A salad lovers dream book from 1920, Salads for Breakfast, Dinner (lunch), Supper was a best selling veggie book in the early 20’s full of recipes for salads and salad dressings..  Salads, was a popular volume from her three-meal-a-day cookbook series made during the war to help households stretch their food/dollar.  It is as timely now as it was then.

Here are a few of her opening thoughts on oil and salad:

“Since the beginning of the war the price of olive oil has tripled, and the housekeeper finds it far too expensive to use generally for salad dressings. However, there are substitutes now on the market that are very satisfactory, and certainly far superior to the poorer grades of olive oil. Of these substitutes the best are made from cottonseed and from corn. Among those which have proved palatable are the Oriole, a cottonseed oil, and the Mazola, Wesson, and Douglas brands, corn oils.
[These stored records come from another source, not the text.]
{"formula": "cubic AlAsS", "sg": "P213, No. 198", "xc": "r²SCAN+rVV10", "E_f [eV per atom]": -0.6}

L10 PdHg, shear strain of +4.5% between the [100] and [001] directions by r²SCAN (remark: without LO-TO splitting) → highest-frequency Γ mode without LO–TO splitting 163 cm^-1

Task: estimate the BLYP result for LaIrCu (space group No. 74) (remark: doubtful: it includes the strain energy of another functional's geometry).
Answer: ΔE<sub>f</sub> -0.49 eV/atom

First-principles data

tetragonal AsGaInSb (P4mm), (110) face, 10.8 Å thick layer
functional: MACE-MPA-0 (machine-learned potential)
specific surface energy: 0.14 J/m²

AuZn5 (P21/m), (010) surface, 12.0 Å film
functional: HSE06
remark: doubtful: it includes the strain energy of another functional's geometry
specific surface energy: 0.95 J/m²

monoclinic Au5Ta (C2/m), (110) face, 5.6 Å thick layer
functional: PBEsol
remark: doubtful: this method may have relaxed the cell to another structure than the given one
specific surface energy: 1.41 J/m²

tetragonal Sb2Ti5Zn (I4/mcm), (101) face, 4.6 Å thick layer
functional: PBEsol
specific surface energy: 1.61 J/m²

Formula & System & Theory & Remark & Result \\
\hline
splitting of chemisorbed CH$_3$CHC into adsorbed CH$_2$CHC and a hydrogen adatom on Si-terminated C54-type TiSi$_2$(111) & - & RPBE//rev-vdW-DF2 & - & forward barrier E$_a$,fwd, referenced to the adsorbed reactant 1.39 eV \\
reaction Ti(N(CH3)2)(Cp)* → Ti(N(CH3)2)* + (Cp)* on Si-terminated TiSi(210) (axes b < c < a) & - & RPBE//rev-vdW-DF2 & - & forward barrier E$_a$,fwd, referenced to the adsorbed reactant 2.14 eV \\
Zn+Si co-substituted rocksalt GaN (cation-site fractions: 16.7% Zn, 16.7% Si) & stress-free, one quasi-random Ga32Zn8Si8N48 cell & HSE06 on r2SCAN+rVV10 geometries & the same calculation in r2SCAN+rVV10 missed its lab check & energy difference from the wurtzite phase, E − E$_{wurtzite}$ 863.8 meV per formula unit \\
amorphous HfO$_2$ (6.7 F nm⁻²) & ligand transfer F* + In(CH3)3 → CH3* + InF(CH3)2, which hands CH3 to a top Hf atom (originally bonded to 5 F and 1 O), 1.19 nm² cell & HSE06-D3(BJ)//r2SCAN+rVV10 & not checked against measurements; one patch of a glass that a learned potential made; the surface is metastable, as it has a lower form & adsorption energy before reaction (negative if bound) -1.19 eV; ΔE$_{rxn}$ (separated reactants → adsorbed products, before desorption) -0.49 eV; energy of the separated products relative to the separated reactants, in the most stable surface configuration found 0.99 eV \\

Water cress belongs to the mustard family, and grows wild along the banks of small streams. Celery is a native of Europe. The chive is a hardy plant which grows wild in Europe. The cucumber was introduced into England in the seventeenth century. It has been known for thousands of years, and is mentioned in the Old Testament. Endive belongs to the dandelion family, is a native of China and Japan, and was introduced into Europe in the sixteenth century.

Preparation of salads. In buying lettuce, select round, close heads. The curly variety is tougher than the uncurled. Much dirt gets into lettuce, owing to its growing so near the ground, and great care should be taken in preparing it for the table. Separate the leaves and wash them through several waters, discarding all wilted outer leaves. Leave the lettuce in cold water until it is crisp, then drain it in a wire basket, and place it on or near ice until it is ready to serve. Careful attention should be paid to the washing of water cress, as non-edibles are often gathered with it. If a little salt is added to the washing water, the many little insects clinging to the cress may be removed easily. All green salads should be chilled before they are served. Leaves that are too large should be broken, never cut.

The dressing for a green salad should never be added until just before the salad is served, as it softens the leaves and spoils both the appearance and the taste of the salad. Fruits for salads should be washed, freed of skin and seeds, and kept in a cool place. Vegetables for salads should be diced or cut into small pieces of uniform shape. Meats for salads should be freed from gristle and skin and cut into small cubes. Fish should be boned and flaked. Nuts should be cut, not chopped. What to serve with salads. Salads made from vegetables should always be accompanied by crackers or bread in some form. If plain crackers are used, they should be warmed just before they are served. Cheese straws or cream-cheese sandwiches are excellent with salads.”